Monday, 30 May 2016

Reign Over Me: Review of X-Men Apocalypse

X-Men: Apocalypse

Director: Bryan Singer

By Alex Watson



Sadly X-Men: Apocalypse marks a low point for Bryan Singers tenure in this Marvel Franchise. Everything we know and love is there is this feature, but too many adjustments and new character injections are what drags this piece down. It is also not helped by its confusing script and flat storytelling. Changing the character arcs and timelines has been in place since First Class rolled onto screens, but here it is just unbearable.

Rising from his tomb underneath the pyramids after many millenniums, Egyptian God En Sabur Nur/Apocalypse (Oscar Isaac) plots to drag humanity down to its depths and rebuild a better world. In 1983 society, Charles Xavier (James McAvoy) is attempting to establish a school and has come across a talented by trouble protege Jean Grey (Sophie Turner). Meanwhile, Magneto (Michael Fassbender) has tried to live a normal life until tragedy strikes. When Apocalypse threats to ruin earth, each X-Men has his own conflict.

We all want to love X-Men: Apocalypse, but its moral compass just seems to be skewed. Magneto once again is toying with the idea of being both good and evil. Living in Poland he has settled down with a wife and child before (SHOCK HORROR!) tragedy strikes. Xavier still believes there is good in the man, despite he has routinely betrayed him and committed numerous murders. Mystique (Jennifer Lawrence) is also beginning to sink and in this one, she made out to be too much of a do-gooder. Her rousing speeches don't feel genuine and the moral ambiguousness that worked so well has vanished. The new recruits Cyclops (Tye Sheridan) and Nightcrawler (Kodi Smit-McPhee) makes the strongest impression and give us a key reminder of why we loved these characters before. The pain of youth and curse of their powers go give this picture a much needed emotional relevance.

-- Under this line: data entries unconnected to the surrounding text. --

Simulation summary

When the (001) surface of CaSe2O5 (C2/c) (8.0 Å film) is calculated with HSE06 hybrid DFT, the mean distance to the nearest neighbour is 1.750 Å, the distance between the film's outermost nuclei is 7.095 Å and the shortest distance between two atoms is 1.638 Å.
When sulfur substituting for tellurium (5-fold site) in a sheet of InSbTe2 (1 out of 16) is calculated with GGA-PBEsol, the lattice constant a is 4.416 Å, the lattice constant b is 4.399 Å, the height between the outermost atoms is 9.294 Å, the mean distance from the doped site to its 5 nearest neighbours is 2.874 Å and the change in area per atom is -0.727 %.
When Ti2CoPd (Cmmm) is calculated with HSE06 hybrid DFT, the volume is 14.0 Å³/atom.
We ran rVV10 on a freestanding sheet of monoclinic ordered Hf0.6Zr0.4Se2 (#12) (1-layer-thick film) and found that its ionization energy is 5.70 eV.
We ran HSE06 hybrid DFT on the (100) facet of tetragonal ordered InP0.8As0.2 (#82) (9.3 Å thin film) and found that its electron affinity is 3.26 eV.
We ran HSE06 hybrid DFT on In6Ga2P3As5 (P1) and found that its calculated widest gap near the Fermi level is 0.800 eV and its calculated gap between filled and empty levels is 0.800 eV.
We ran HSE06 hybrid DFT on lanthanum substituting for niobium in beta-niobium subcarbide (#162) (1 out of 18) and found that its substitution energy is 4.03 eV.
When tetragonal Y2PtGa8 (#123) is calculated with DFT-LDA, the density of states within about 0.4 eV of the Fermi level is 0.354 states/eV per atom.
Crystal	Symmetry	System	Theory	Remark	Result	lab value
rock-salt sodium chloride (001) surface	Fm-3m, no. 225	8.4 Å thick	PBEsol+D3(BJ)	-	theoretical bandgap energy 5.15 eV	bulk NaCl (cubic, Fm-3m): band gap = 8.8 eV
orthorhombic TiHf2NbO8	Cmm2, no. 35	neutral hafnium monovacancy (V(Hf)) (site 1 of 2), relative to the pure elements, supercell of 24 atoms	DFT (r2SCAN)	doubtful	formation enthalpy 10.57 eV	-
trigonal Ti2Ni3Cu (11-20) surface	P-3m1, no. 164	8.3 Å thick	optB86b-vdW	doubtful: it includes the strain energy of another functional's geometry	surface energy γ 2.09 J/m2	-
triclinic K2Cu3Se4O12	P-1, no. 2	-	DFT (r2SCAN)	-	length of lattice vector a 5.432 Å; cell length b 7.244 Å; cell parameter along the c axis 8.378 Å	-
Mn4GaGe	Cmcm	-	SevenNet-l3i5 (machine-learned potential)	doubtful: the cell and its end members may not have kept one structure	alloy formation enthalpy from the I4/mmm parent compounds Mn2Ge and Mn2Ga -6.981 meV per atom	-
MgLaCu2	P63/mmc	(10-10) surface, 4.0 Å film	DFT (r2SCAN)	-	mean NN distance 2.609 Å; film thickness t from the outermost nuclear positions 3.016 Å; closest atom–atom distance 2.534 Å	-
tetragonal MnFeAl (110) surface	I4mm, no. 107	9.4 Å thick	HSE12	-	net magnetic moment μ 2.00 μB per atom	-
triclinic NaMg7C12	P1, no. 1	middle one of the dopant pairs	DFT-LDA	doubtful: it includes the strain energy of another functional's geometry	E(pair) − E(isolated defects) -0.017 eV	-
ZnPS3	R-3	sheet, 4 layers	r²SCAN+rVV10	-	CBM depth below vacuum 3.72 eV	-
orthorhombic Ta2Nb3	Fmmm, no. 69	-	PET-MAD-S 1.6 (machine-learned potential)	-	atomic volume 18.2 Å3/atom	-
monoclinic Mo2S3Te	C2/m, no. 12	-	DFT-LDA	doubtful	effective mass of electrons 0.85 mₑ	-
orthorhombic Ca2MgCu3Sn4	C222, no. 21	lithium incorporated on the copper sublattice (Li(Cu)) (8-fold site), 1 out of 9	DFT (r2SCAN)	doubtful: it includes the strain energy of another functional's geometry	substitutional energy -0.59 eV	-
HfVO4	P2/c	neutral Li interstitial, 24-atom cell	OFR2	-	theoretical largest eigenvalue gap in the neighborhood of the Fermi level 1.570 eV; theoretical E_LUMO − E_HOMO 0.000 eV	-
cubic MnAl (manganese aluminum)	Pm-3m, no. 221	rhenium incorporated on the aluminum sublattice (Re(Al)), 1 out of 16	HISS	doubtful	total spin magnetic moment of the cell 61.46 Bohr magnetons	-
rhombohedral Y6ScGaN8	R-3m, no. 166	neutral interstitial lithium atom (Li(i)), relative to the pure elements, supercell of 48 atoms	DFT (r2SCAN)	-	formation enthalpy 1.51 eV	-
monoclinic Sc2RhGeSi (001) surface	C2/m, no. 12	8.4 Å thick	DFT (PBEsol)	-	theoretical bandgap energy 0.00 eV	-
Ca2Ge3O8	C2/m	-	DFT (PBEsol)	-	GH 61.68 GPa; VRH Young's modulus 161.5 GPa; ν_VRH 0.309; speed of sound (longitudinal, polycrystalline) 6.913 km/s; transverse sound velocity vt of the polycrystalline aggregate 3.633 km/s	-
cubic NbRh3 (111) surface	Pm-3m, no. 221	6.7 Å thick	r²SCAN+SOC	-	surface energy γ 2.57 J/m2	-
tetragonal NaLiPo	P4/nmm, no. 129	neutral polonium monovacancy (V(Po)), supercell of 24 atoms	WC	doubtful	theoretical largest eigenvalue gap in the neighborhood of the Fermi level 0.223 eV	-
Ba2Pt3Ga	Pmm2	Ge substituting for Ga, 1 in 4	r²SCAN+SOC	-	mean density of states in a window of roughly ±0.4 eV centred on EF 0.485 states/eV per atom	-
tetragonal Ta4FeP	P4/mcc, no. 124	niobium incorporated on the tantalum sublattice (Nb(Ta)), 1 out of 16	hybrid DFT (HSE06)	-	substitutional energy 0.03 eV	-
triclinic AlIn3Ga6P10	P1, no. 1	-	MACE-MPA-0+D3(BJ) (machine-learned potential)	-	E_form -0.34 eV/atom	-
monoclinic Cu2SiS3	Cc, no. 9	-	HSEsol	-	theoretical bandgap energy 2.41 eV	band gap = 2.56 eV (powder)
Fe7Ni2	-	(0001)-cut slab, roughly 7 Å in thickness, a {111} face of the cubic parent, outermost iron substituted with ruthenium	HISS	-	theoretical bandgap energy 0.00 eV	-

Computed values

We ran DFT-PBE on the (110) surface of InZrCN [P4/mmm] (7.0 Å film) and found that its mean nearest-neighbour distance is 2.246 angstrom, its z_max − z_min of the slab's atomic positions is 4.852 angstrom and its smallest interatomic separation is 2.172 angstrom.
We ran PW91 on PtPd3Ni2Si3 [Amm2] and found that its DOS within ~0.2 eV of EF is 0.218 states/eV per atom.
When NbW2Mo [P2/m] (under +1% of biaxial strain in the (001) plane (on the ordered crystal's own axes)) is calculated with DFT (LDA), the DOS within ~0.4 eV of EF is 0.459 states/eV per atom.
When a (110) slab of RuNiSi2 (about 8 Å thick) is calculated with DFT-PBEsol, the DOS within ~0.2 eV of EF is 0.567 states/eV per atom.
When a sheet of TaWS3Se [C2/m] (1 layer) is calculated with rev-vdW-DF2 (remark: doubtful: it includes the strain energy of another functional's geometry), the enthalpy of formation is -0.93 eV/atom.
When a 2D form of In6Te3SeS2 is calculated with DFT-r2SCAN (remark: doubtful), the electron affinity (EA) is 4.08 eV.
We ran CHGNet 0.3.0+D3(BJ) (machine-learned potential) on chalcopyrite MgSiAs2 [I-42d] and found that its volume per atom is 22.9 Å³ per atom.
When monoclinic GaAlO3 [C2/m] is calculated with DFT-PBEsol, the volume per atom is 9.9 Å³ per atom.
When a 2D form of GeSb2Se2Te2 [R3m] (1 layer) is calculated with DFT-r2SCAN (remark: doubtful: it includes the strain energy of another functional's geometry), the enthalpy of formation is -0.11 eV/atom.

Things start so well when we see Nightcrawler forced to fight the underwhelming Angel (Ben Hardy) in a rage in the cage match. This is as many thrills as the first hour will provide as Singer then insists of bouncing his audience from story to story to set us up for later. Sadly from this point the story becomes muddled and many of the ideas Singer probably wished to include get stranded. Quicksilver (Evan Peters) who was so effective in Days of Future Past is unable to replicate his form here and also due a questionable plot change it leaves us scratching our head. Jean Turner comes across a promising reboot, but here rather frosty character is hard to warm too. Though her inability to control what is a vastly powerful mind does earn a few extra points

The biggest sin of X-Men Apocalypse comes from its flat and unthreatening villain. All of us growing watching or reading the X-Men cartoons loved Apocalypse as the big bad of the franchise. In this universe is a boring and forgettable presence. Showing his backstory provides us with precious little as we see him transported into the body of a young man. After his transformation, he looks more like a replication of Ivan Ooze from Power Rangers than a God with unlimited powers. The whole picture seems to him going around and absorbing other people's powers. His intentions and his hatred for the modern day are never made explicitly clear but we know he wishes to punish them. How he convinces lonely and unbalanced mutants to join his cause doesn't raise any thrills and despite Oscar Isaac's best efforts, this just feels like a huge letdown.

Even the X-Men performances don't grip us like they should do, Michael Fassbender is beginning to struggle with the eternal good and evil conflict of Magneto. Singer should just choose the direction and let Fassbender do this thing because when he does, he is magnificent at it. James McAvoy, as usual, is great (if underused) as the professor but Jennifer Lawrence's complete redirection as Mystique doesn't feel right. She is settling more into physical aspects of this role, but making her a hero is step back. Kodi Smit-McPhee and Tye Sheridan are marked out well as the new blood of the franchise. SMP in particular is able to project the confusion and vulnerability that makes Nightcrawler so great. Also, he rocks his Michael Jackson Thriller jacket!

On the whole X-Men: Apocalypse is just another big budget blockbuster gone south in what has been a bad year for superhero films. Back to the drawing board boys because the old ideas are becoming stale.